Ah yes, and then it all came back. Last year, at exactly this time we were getting ready to go to Bedford, Virginia to a working farm we were renting for a week. Then, one morning on his way to work, Jeremy's car broke down and we were unexpectedly hit with a major repair bill. We really didn't have the money for the repair and so I felt guilty about spending money on a vacation. I had called my mother and asked her if I should cancel the trip to the farm.
Looking back, it is unbelievable to me that I had considered such a thing. The boys had such a wonderful time at that farm. It had over 200 acres for exploration. There were pigs, sheep, goats, cows, a horse, peacocks, rabbits, and even some newly born kittens in the barn. There were hay bales, fishing ponds, a tire swing, and a hillside cabin built in the 1700's (the inside looked just like the log cabins described in the "Little House" books!) Even the old farmhouse we were staying in was filled with treasures. There were old fashioned toys and games, a stack of Highlight's Magazines from the 80's to read in the evenings, a record player that worked and plenty of records (the boys called them big CDs).
We were never at a loss for things to do. We gathered eggs from the chickens in the morning for our breakfasts, fished in the afternoons, flew kites, hiked and explored. There was a one-eyed goat that jumped her pen each morning and followed us wherever we went. We had beautiful weather and a pic-nic every evening. One night we picked apples from the orchards and made a pie in an old cast iron fry pan. It was homey away-from-home and happy, happy, happy. The boys still talk about "our farm." How could I have thought to exchange those memories for temporary financial relief? We remember the farm. We did not remember the car repair. Somehow that got paid for, I don't remember how.
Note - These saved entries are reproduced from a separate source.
With B3PW91, we obtain for MgCd₂Zn₂O₅ (Cm, monoclinic) a calculated maximum gap around the Fermi energy of 2.220 eV and a calculated HOMO-LUMO gap of 2.220 eV.
Calculations on a sheet of zinc telluride (R3̄m, rhombohedral) (2-layer) with rSCAN yield an electron effective mass m* of 0.11 m_0.
Calculations on a (001)-oriented surface of LaNi₄In₆ (I4̄2m, tetragonal) (d_slab = 14.2 Å) with HISS yield a work function φ of 4.35 eV.
With optB88-vdW, we obtain for the (11-20) surface of LuTlPo2 (R-3m) (13.2 Å film) an electron affinity (EA) of 3.38 eV.
With HSE06, we obtain for LaCoC (P2₁/c, monoclinic) (remark: doubtful) a calculated Eg^dir of 0.505 eV.
Calculations on a (110)-oriented surface of ordered BeSe₀.₅Te₀.₅ (I4̄2d, tetragonal) (d_slab = 9.5 Å) with HSE03 yield a calculated energy band gap of 2.43 eV.
With PBEsol, we obtain for the (010) surface of AgTl3Te2 (P21/c) (11.1 Å film) an E_vac − E_VBM of 4.60 eV.
Calculations on NbVB (I4/mmm, tetragonal) with PBEsol yield a density of states within about 0.2 eV of the Fermi energy of 0.461 states/eV per atom, a GH of 136.2 GPa, an isotropic Young's modulus in the Voigt–Reuss–Hill (VRH) scheme of 345.8 GPa, a C11 of 374.1 GPa, a C12 of 257.9 GPa and a C13 of 110.6 GPa.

It appears that life's burdens and troubles will always be with us and so I shouldn't allow them to stop us from enjoying the better parts of life. I am resolved, now, to go to Cape Cod and trust that, rain or shine, we will build lasting memories there of these brief and precious years we have together.
"Martha, Martha," Our Lord answered her, "Thou art troubled and anxious about a great many things: But one thing only is needful: and Mary has chosen that better part, which shall not be taken away from her." Luke 10:41-42
Lord, help me to see all things from the perspective of eternity, to choose the better part, and to trust that you will help me resolve the temporary problems that can cause me so much anxiety. Amen.